Are the floods down to global warming?

Are this winter's extreme weather, with rain and floods across Southern England, down to global warming? If so, it's been going on for some time. Remember the devastating floods of 1953, or exceptionally cold winter of 1946, followed by an extremely hot summer. Or if you want a real (pre-industrial) extreme, reflect that in the 1680s, the Thames was frozen solid for two months.

The fact is that exteme weather has never been all that unusual. It's just that today, every episode is used to justify the existence of climate change and its allegedly human cause. Melting ice? We're burning too much carbon fuel. Floods? Our warmer atmosphere carries more moisture. Hurricanes? They're created by warmer seas. Droughts? That's warming too. Snow? The Gulf Stream is shifting. Heatwaves? Do you need to ask?

Of course, much of this is based on questionable evidence: global temperature rises have stalled in the last decade; Pacific hurricane intensity has been low since the mid-1980s; Antarctic ice is increasing; atmospheric moisture levels  are no higher. But the real problem is that a theory that supposedly predicts anything in fact tells us absolutely nothing. As the Scientific Alliance puts it:

Overall, the impression is that some people are taking whatever opportunities they see to find examples of what global warming may be doing, which by inference is then due to our carbon dioxide emissions. The purpose is presumably to stiffen political backbones and keep policies aimed at radical decarbonisation on track.

But there is a deeper agenda among some campaigners. The first element of it is to suggest that industrialisation and economic growth are our problem. In fact, they are the solution. The economist Andrew Lilico points out that, even if we assume that global warming is a reality, it is far cheaper and more practical to adapt to it than to try to reverse it. And economic growth makes us rich enough to make those adaptations. For future generations, it will be even easier.

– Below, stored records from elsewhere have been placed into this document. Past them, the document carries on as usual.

HSE06 on r2SCAN+rVV10 geometries run on Nb_Ti at the 180° (110) domain wall in tetragonal PbTiO3, a and b constrained to SrTiO3 substrate values, total defect charge q = +1, defect at x, y, z = (0.5, 0.5, 0.5) in the non-polar parent phase cell, one per 91 Å² of wall area (remark: not checked against measurements; uncorrected for its images' field, which can attract the wall; may not be converged with the cell's length) finished: barrier for the wall to step through the defect (easier direction) = 0.376 eV, barrier for the wall to step through the defect (harder direction) = 0.379 eV, highest overall climb for the wall to pass the defect (easier direction) = 0.502 eV, highest overall climb for the wall to pass the defect (harder direction) = 0.502 eV
PBEsol on r2SCAN+rVV10 geometries run on Ge in place of Al at the 180° domain wall on (10-10) in wurtzite AlN, the zigzag inversion boundary IDB*, charge +1, one defect per 185 Å² of wall, wall moving held flat (remark: not checked against measurements; uncorrected for its images' field, which can attract the wall) finished: barrier for the wall to step through the defect (easier direction) = 5.607 eV, barrier for the wall to step through the defect (harder direction) = 5.730 eV, highest overall climb for the wall to pass the defect (easier direction) = 5.713 eV, highest overall climb for the wall to pass the defect (harder direction) = 5.730 eV
LDA on r2SCAN+rVV10 geometries run on substitutional Lu on the Ga site at the 180° domain wall lying in the (21-30) plane of wurtzite GaN, IDB* with kinks 2.5 u.c. apart, migration step = shift of the existing kinks, q = 0, A_wall = 87 Å² per defect (remark: not checked against measurements) finished: barrier for the wall to step through the defect (easier direction) = 0.891 eV, barrier for the wall to step through the defect (harder direction) = 0.901 eV, highest overall climb for the wall to pass the defect (easier direction) = 1.259 eV, highest overall climb for the wall to pass the defect (harder direction) = 1.321 eV, barrier for the same area of wall without the defect = 1.146 eV
HSE06 on r2SCAN+rVV10 geometries run on substitutional Mn on the Al site at the 180° domain wall lying in the (10-10) plane of wurtzite AlN, zigzag IDB* wall, defect charge q = -1, A_wall = 93 Å² per defect, flat-wall switching path (remark: not checked against measurements; uncorrected for its images' field, which can attract the wall) finished: barrier for the wall to step through the defect (easier direction) = 3.037 eV, barrier for the wall to step through the defect (harder direction) = 3.267 eV, highest overall climb for the wall to pass the defect (easier direction) = 3.249 eV, highest overall climb for the wall to pass the defect (harder direction) = 3.267 eV
r2SCAN+rVV10 run on substitutional O on the N site at the 180° domain wall lying in the (10-10) plane of wurtzite AlN, zigzag IDB* wall, defect charge q = +1, A_wall = 93 Å² per defect, flat-wall switching path (remark: not checked against measurements; uncorrected for its images' field, which can attract the wall) finished: barrier for the wall to step through the defect (easier direction) = 2.913 eV, barrier for the wall to step through the defect (harder direction) = 3.127 eV, highest overall climb for the wall to pass the defect (easier direction) = 3.246 eV, highest overall climb for the wall to pass the defect (harder direction) = 3.281 eV
r2SCAN+rVV10 run on missing Ga atom at the 180° domain boundary on (10-10) in wurtzite-phase GaN, zigzag IDB* wall, defect charge q = -3, A_wall = 99 Å² per defect, flat-wall switching path (remark: not checked against measurements; uncorrected for its images' field, which can attract the wall) finished: barrier for the wall to step through the defect (easier direction) = 2.054 eV, barrier for the wall to step through the defect (harder direction) = 3.022 eV, highest overall climb for the wall to pass the defect (easier direction) = 4.133 eV, highest overall climb for the wall to pass the defect (harder direction) = 4.202 eV
LDA on r2SCAN+rVV10 geometries run on S(O) substitutional point defect at the 180° domain wall with (010) wall plane in FE orthorhombic Pca2_1 Hf0.5Zr0.5O2, with tetragonal displacements inverted across the wall and no slip of the polar layers, giving local Pbca order, alternating cation planes normal to c, charge state 0, 3-fold coordinated oxygen site at (0.25, 0.75, 0.25) in reduced coordinates of the nonpolar parent, 53 Å² of wall per defect, wall motion taking oxygen across the cation plane (remark: not checked against measurements) finished: barrier for the wall to step through the defect (easier direction) = 0.659 eV, barrier for the wall to step through the defect (harder direction) = 0.693 eV, highest overall climb for the wall to pass the defect (easier direction) = 0.825 eV, highest overall climb for the wall to pass the defect (harder direction) = 0.826 eV, barrier for the same area of wall without the defect = 0.766 eV

DFT results

Task: estimate the PBEsol result for the Σ7 (21-30)[0001] symmetric tilt grain boundary in hcp Re (remark: the same calculation in r2SCAN missed its lab check).
Answer: GBE (grain boundary energy) 1.695 J m⁻²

DFT results

1. SnSi₃C₆ (R3m): DFT-LDA average DOS within approximately ±0.2 eV of the Fermi level 0.208 states/eV per atom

Calculated properties

formula; symmetry; functional; result
Y4SnTe3; Cmmm; r2SCAN+rVV10; "⟨V_Bader⟩(Y) 17.3 Å³; ⟨V_Bader⟩(Sn) 41.9 Å³; ⟨V_Bader⟩(Te) 41.3 Å³"
Sc2V4Ge3C3; C2/c; r2SCAN meta-GGA; "⟨V_Bader⟩(Sc) 10.0 Å³; ⟨V_Bader⟩(V) 9.4 Å³; ⟨V_Bader⟩(Ge) 20.5 Å³; ⟨V_Bader⟩(C) 12.3 Å³"
Sr2SnSe4; Ama2; r2SCAN+rVV10; "⟨V_Bader⟩(Sr) 20.2 Å³; ⟨V_Bader⟩(Sn) 19.8 Å³; ⟨V_Bader⟩(Se) 37.4 Å³"
Pd₄SrY; F-43m; r2SCAN meta-GGA; "⟨V_Bader⟩(Sr) 17.1 Å³; ⟨V_Bader⟩(Y) 16.4 Å³; ⟨V_Bader⟩(Pd) 20.7 Å³"
C₁₆H₁₈O₂S; P2₁; r2SCAN+rVV10; "⟨V_Bader⟩(C) 10.1 Å³; ⟨V_Bader⟩(H) 6.5 Å³; ⟨V_Bader⟩(O) 15.0 Å³; ⟨V_Bader⟩(S) 27.2 Å³"
CaNi₃Sn₂; P6₃/mmc; r2SCAN meta-GGA; "⟨V_Bader⟩(Ca) 14.8 Å³; ⟨V_Bader⟩(Ni) 15.1 Å³; ⟨V_Bader⟩(Sn) 24.9 Å³"
Ba₄N₅Np; I4; r2SCAN meta-GGA; "⟨V_Bader⟩(Ba) 25.8 Å³; ⟨V_Bader⟩(Np) 16.0 Å³; ⟨V_Bader⟩(N) 17.1 Å³"
Cu₆Y₂Zn; P-3m1; r2SCAN meta-GGA; "⟨V_Bader⟩(Y) 15.2 Å³; ⟨V_Bader⟩(Cu) 15.8 Å³; ⟨V_Bader⟩(Zn) 16.9 Å³"
hafnon (hafnium silicate); -; r2SCAN meta-GGA; "⟨V_Bader⟩(Hf) 9.4 Å³; ⟨V_Bader⟩(Si) 2.8 Å³; ⟨V_Bader⟩(O) 13.1 Å³"
AlMg₁₄Zr; Amm2; r2SCAN meta-GGA; "⟨V_Bader⟩(Mg) 16.9 Å³; ⟨V_Bader⟩(Zr) 60.4 Å³; ⟨V_Bader⟩(Al) 46.7 Å³"
K2CuMnCl5; Cmc21; r2SCAN+U+rVV10; "⟨V_Bader⟩(K) 19.9 Å³; ⟨V_Bader⟩(Cu) 15.4 Å³; ⟨V_Bader⟩(Mn) 11.6 Å³; ⟨V_Bader⟩(Cl) 29.7 Å³"
Ba2HgS5; Pnma; r2SCAN+rVV10; "⟨V_Bader⟩(Ba) 25.8 Å³; ⟨V_Bader⟩(Hg) 27.2 Å³; ⟨V_Bader⟩(S) 28.0 Å³"
Na; P63/mmc; r2SCAN meta-GGA; ⟨V_Bader⟩(Na) 26.7 Å³
Mg3PdIn; C2/m; r2SCAN meta-GGA; "⟨V_Bader⟩(Mg) 7.9 Å³; ⟨V_Bader⟩(Pd) 37.2 Å³; ⟨V_Bader⟩(In) 41.9 Å³"
Ca₂MgS₄Y; P2/m; r2SCAN meta-GGA; "⟨V_Bader⟩(Ca) 13.1 Å³; ⟨V_Bader⟩(Y) 14.9 Å³; ⟨V_Bader⟩(Mg) 6.0 Å³; ⟨V_Bader⟩(S) 30.5 Å³"
HfNb2Al2; P4/mbm; r2SCAN meta-GGA; "⟨V_Bader⟩(Hf) 17.1 Å³; ⟨V_Bader⟩(Nb) 19.9 Å³; ⟨V_Bader⟩(Al) 15.6 Å³"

Computed values

compound & symmetry & theory & result \\
\hline
InCeSiS$_4$ & P$\bar{1}$, triclinic & HSE06 hybrid DFT & calculated E$_g$ (direct) 2.72 eV \\
PuInMnCl$_6$ & P$\bar{3}$1c, trigonal & r2SCAN+U & calculated E$_g$ (direct) 2.01 eV; calculated fundamental gap including spin–orbit effects 1.84 eV \\
InSrNaF$_6$ & P$\bar{3}$1c, trigonal & r2SCAN meta-GGA & calculated E$_g$ (direct) 6.42 eV \\
FeP2TeO8 & P-1 & HSE06 hybrid DFT & calculated E$_g$ (direct) 3.10 eV; calculated fundamental gap including spin–orbit effects 3.03 eV \\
DFT results

r²SCAN run on amorphous InGaZnO4 of low density (5.24 g/cm³), O atom (bonded to 2 In and 1 Zn; 2.58 Å from the defect) at an O vacancy holding one H (charge -1; as H on metal; the missing O was bonded to 1 In, 1 Ga and 1 Zn; nearest metals Ga at 1.7 Å, Zn at 1.9 Å, Zn at 2.9 Å, In at 3.2 Å and In at 3.6 Å) (remark: such values missed their lab check; a learned potential made the glass; it may ionize in a larger cell; metals trap two of the electrons, and in HSE06 such forms are almost never as stable as charge +1; the sign means little, as η is near 1) finished: nuclear quadrupole coupling constant C_Q of ¹⁷O = -4.69 MHz, electric field gradient asymmetry parameter = 0.91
First-principles data

Within HSE06 hybrid DFT, Nb2WAl [Fm-3m] (remark: doubtful: the cell is unstable against strain in DFT) is found to have a c11 of 183.7 GPa, a c12 of 210.9 GPa and a c44 of 82.42 GPa.
Within vdW-DF, ZrPt2S2Se4 [P3m1] is found to have an enthalpy of formation of -0.8 eV atom⁻¹.
MgZn2Se3 [P3m1] was studied in DFT-LDA, where its average volume per atom equals 23 Å³/atom.
Co2GaGe [Fm-3m] ((001) biaxial strain, ε = +4.5%) was studied in WC, where its net spin moment equals 0.3 μB/atom.
Ba2SrIn [P4mm] was studied in DFT (PBEsol), where its Debye temperature from elastic wave velocities equals 136.0 K.
Within r2SCAN meta-GGA, LuScO2 [R-3m] is found to have a bulk modulus K of 131 GPa.
Within r2SCAN meta-GGA, KAgTiF6 [P312] (same cell size and shape as KAgZrF6) is found to have a computed energy gap of 3.1 eV.
Within OFR2, TiIrCoIn [F-43m] (on the lattice of ScIrCoIn) is found to have a net spin moment of 0.3 μB/atom.
Within TASK, rutile-type ZrO2 [P4_2/mnm] ((001) biaxial strain, ε = +1%) is found to have a computed lowest direct bandgap of 4.813 eV. Experimentally, unstrained ZrO2 (monoclinic, P21/c) has a smallest direct gap of 5.3 eV (electron energy loss spectroscopy).
Within DFT (PBEsol), NaCl-type SrO ((001) biaxial strain, ε = +1.6%) is found to have an energy difference ΔE with respect to the unstrained lattice of 5.025 meV per atom and a mean in-plane stress σ_∥ (positive = tensile) of 2.991 GPa.
Within DFT-LDA, Rh4IrAl5 [P4/mmm] (remark: doubtful: it includes the strain energy of another functional's geometry) is found to have an enthalpy of formation of -1.1 eV atom⁻¹.
V6WSn [Pm-3] was studied in HSE12, where its density of states N(E) averaged over approximately E_F ± 0.2 eV equals 0.500 states/eV per atom.
Within r2SCAN meta-GGA, BaTaNbO6 [Cm] is found to have an average volume per atom of 16 Å³/atom.
Within rVV10, YIn2SbTe6 [Pm] (same cell size and shape as BiIn2SbTe6) is found to have a frequency of the lowest Γ-point optical mode (negative values denote imaginary frequencies) of 20.84 1/cm.
Within DFT-LDA, In7N3Sb4 [R3] (P = 2 GPa) is found to have an average volume per atom of 23 Å³/atom.
Within r2SCAN meta-GGA, ZrCu4Al [F-43m] is found to have a density of states N(E) averaged over approximately E_F ± 0.2 eV of 0.560 states/eV per atom, a ħω_p (directional average) of 3.946 eV and a directionally averaged resistivity–mean free path product of 13.13 10⁻¹⁶ Ω m².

The second element is that, when any sort of problem occurs – and not just some weather event –  people are inclined to say 'the government should do something about it'. So the more problems that campaigners can create, the more pressure there is for government expansion. And, indeed, for political intervention into markets. One can already see the insurance companies being lined up for a beating. Can it be long before they are told they have to provide cheap flood cover to everyone, no matter how often their riverside homes have been inundated before? The result, of course, will be that more people are encouraged to build and live in flood-prone areas – or that insurers simply leave the market and nobody can get bad-weather coverage at all.